Common Small Business Killers

Executives wishing to become entrepreneurs as a viable career alternative, must be aware of challenges and pitfalls facing start-up businesses. It is worthwhile mentioning that nearly 75 percent of new startups in the U.S. fail, according to research from Harvard Business School’s Shikhar Ghosh. While that’s a sobering statistic for a new business owner, it is also a source of information about how to take their business to a successful launch. You can learn from others’ experiences by understanding these common startup mistakes.

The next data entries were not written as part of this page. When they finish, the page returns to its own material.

Simulation summary

At the PBEsol level, orthorhombic ScSi₈Y₇ in Pmm2 (intermediate defect pair) shows a density of states within about 0.4 eV of the Fermi level of 0.544 states/eV per atom and an interaction energy of the pair (negative for attraction) of -0.039 eV.

At the r2SCAN level, the (001) facet of monoclinic AlCsSe₂ in C2/c (thickness t = 11.1 Å) shows a surface energy of 0.5 J/m2.

According to HSEsol, Sr substituting for Ag in L12 Pt3Ag in Pm-3m (1 in 8) has a density of states within about 0.4 eV of the Fermi level of 0.651 states/eV per atom.

At the PBEsol level, Nb substituting for Al in PdAl in P213 (1 in 16) (remark: doubtful) shows a substitution energy of 1.9 eV.

At the r2SCAN level, a neutral Ni self-interstitial (Niᵢ) in tetragonal F₆Fr₂KNi in I4/mmm (30-atom supercell, referenced to the pure elements) (remark: doubtful: it includes the strain energy of another functional's geometry) shows a defect formation energy of -0.3 eV.

According to LDA, V2ReMoS8 in Pmm2 has a density of states within about 0.4 eV of the Fermi level of 0.309 states/eV per atom.

At the r2SCAN level, Ga12Te5SeS4 in P2/m shows a density of states within about 0.4 eV of the Fermi level of 0.323 states/eV per atom.

According to PBEsol, the (10-11) surface of LaCu2P2 in P-3m1 (12.1 Å film) has a work function of 4.1 eV.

DFT results

Compound; Space group; System; lab value; Theory; Remark; Result
HfSSe; No. 10; +2.25% (100) biaxial strain, out-of-plane dimension fixed; -; PET-OMat-S+D3(BJ) (machine-learned potential); without LO-TO splitting; highest Γ-point phonon frequency 304 1/cm
LuYO3; No. 164; under biaxial strain of +1% in the (0001) plane; -; PET-MAD-S 1.6 (machine-learned potential); -; mean atomic volume 13.2 Å3/atom
TaNbN2; C2/m; -1.5% biaxial strain in the (001) plane; -; revPBE; -; electronic DOS in a window of about ±0.2 eV centered on the Fermi energy 0.179 states/eV per atom
SnGeS3Se; P1; -; -; DFT (LDA); -; mean atomic volume 24.4 Å3/atom
LiAgF2; C2/m; -; -; DFT-PBEsol; -; ΔEf -1.95 eV/atom
high tridymite (SiO2); -; -; SiO2 (phase not stated): band gap 9.0 eV (300 K); DFT (r2SCAN); -; calculated band-gap energy 6.06 eV
2H-InCuO2; -; -; InCuO2 (R-3m): volume 13.60 Å³/atom (diffraction); PET-OMAD-S (machine-learned potential); -; mean atomic volume 13.7 Å3/atom
SnNiCu2; No. 38; under biaxial strain of +2% in the (001) plane; -; SevenNet-0 (machine-learned potential); -; "E_strain 4.622 meV per atom; average in-plane stress (tensile positive) 2.630 GPa"
Bi3AlSc2; No. 187; -; -; SevenNet-l3i5 (machine-learned potential); -; lowest q = 0 optical phonon frequency ν_opt (minus sign if imaginary) 39.24 1/cm
GaBP2; P-4m2; -; -; revPBE; without LO-TO splitting; highest Γ-point phonon frequency 662 1/cm
hcp Ag; -; uniaxially strained by -0.5% along [0001]; -; DFT (LDA); without LO-TO splitting; highest Γ-point phonon frequency 190 1/cm
ordered NiGe0.25Si0.75; No. 6; under biaxial strain of +1.6% in the (001) plane; -; DFT-PBE; -; calculated band-gap energy 0.00 eV
Al3B5N4As4; No. 8; -; -; PET-MAD-S 1.6 (machine-learned potential); -; mean atomic volume 13.5 Å3/atom
MoTiS4; No. 187; [11-20]–[1-100] shear strain: +0.75%; -; PBE+D3(BJ); doubtful; electronic DOS in a window of about ±0.2 eV centered on the Fermi energy 0.195 states/eV per atom
HfTiO4; I-4m2; -; -; MACE-MPA-0 (machine-learned potential); -; lowest q = 0 optical phonon frequency ν_opt (minus sign if imaginary) -144.6 1/cm
Ti2C; No. 227; -; -; PET-MAD-S 1.6 (machine-learned potential); -; mean atomic volume 13.3 Å3/atom
MnMg2Cs3F9; No. 194; -; -; PBE+U; -; "cell length a 6.212 Å; c-axis lattice parameter 14.86 Å"
ordered Hf0.2Ti0.8N; No. 87; under biaxial strain of -3% in the (100) plane; -; rev-vdW-DF2; -; electronic DOS in a window of about ±0.2 eV centered on the Fermi energy 0.422 states/eV per atom
NbTaCu2O6; No. 146; -; -; MACE-MPA-0 (machine-learned potential); "doubtful; without LO-TO splitting"; highest Γ-point phonon frequency 772 1/cm
Al2NP; P-3m1; -; -; DFT (LDA); -; mean atomic volume 11.3 Å3/atom
SnO2; P6222; -; -; DFT-PBEsol; -; ΔE relative to P3221 87.86 meV per atom
Zr2Mo2InTe8; Imm2; +1% biaxial strain in the (001) plane, other dimensions held; -; DFT-PBE; -; "electronic DOS in a window of about ±0.4 eV centered on the Fermi energy 0.361 states/eV per atom; degree of spin polarisation around EF -6.23 %; highest spin magnetic moment among all atomic sites 0.167 μB; E_strain 1.591 meV per atom; average in-plane stress (tensile positive) 1.003 GPa"
InScO3; No. 194; -; -; PET-OMat-S (machine-learned potential); -; mean atomic volume 13.3 Å3/atom
AlNi2; No. 164; uniaxially strained by +3% along [11-20]; -; r2SCAN+rVV10; -; calculated band-gap energy 0.00 eV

Insufficient Market Research

Startups might be based on a new product or service idea that they feel is what the consumer wants, but without sufficient market research, they’ll be founded on speculation. Consumers have the final vote on the usefulness of a product with their wallets. Moving ahead without good market research is a common cause of failure, notes Forbes.com.

Get out of the office and find out what consumers think of your product or service. If you have an idea for a new running shoe, set up a booth outside of health clubs, show a prototype and get feedback. Ask what consumers like and dislike about it and what they would change. You may find that the design has major flaws or that it is perfect but the price is too high. Going to market with either issue will risk that product’s future.

A Weak Business Plan

A list of business startup mistakes in Inc.com places a weak business plan at the top. Lack of detail on the company’s background, product information or how the company will scale growth leaves potential investors with little on which to make a decision. If you’ve done adequate market research to have a viable product or service then you need a strong business plan to show how you will make it happen.

A good business plan will include:

  • An industry description
  • An analysis of competitors
  • A product design and development plan
  • An operations and management plan for the company
  • A financial risk and goals section

The reader of the plan needs to come away with an understanding of your industry, your product, how your business model will make all of this happen, and the potential for future growth. Investors need to come away with the belief that you can make all of it happen. The U.S. Small Business Administration has detailed information on developing each of the sections of a business plan.

Not Enough or Not Targeted Networking

If you’re not rubbing elbows with the right people, then no matter how good your business plan, you won’t find the support you need. Get out to industry conferences and networking groups and meet people in the business. Learn which investors to target with your product. Research the competition and find out where they have connections, because you need the same people in your address book.

For your running shoe, find the health organizations that promote running. Meet with health clubs and sports equipment manufacturers. Find anyone and everyone in your community that’s interested in running shoes and meet for coffee. Get your contact information into their address book.

A Work-Harder-Not-Smarter Approach

Some startup owners try to do everything themselves. This takes your time and attention away from the really important things like quality and networking. Find free or low-cost applications and services that do the mundane work for you to free up your time.

Products such as Zoho customer management and invoicing are inexpensive ways to track customers and billing. Address standardization with QAS saves you time and reduces lost shipments. MailChimp will let you do email marketing campaigns free for up to 2,000 addresses. These and other products are available to organize your operations so you can focus on your company’s growth.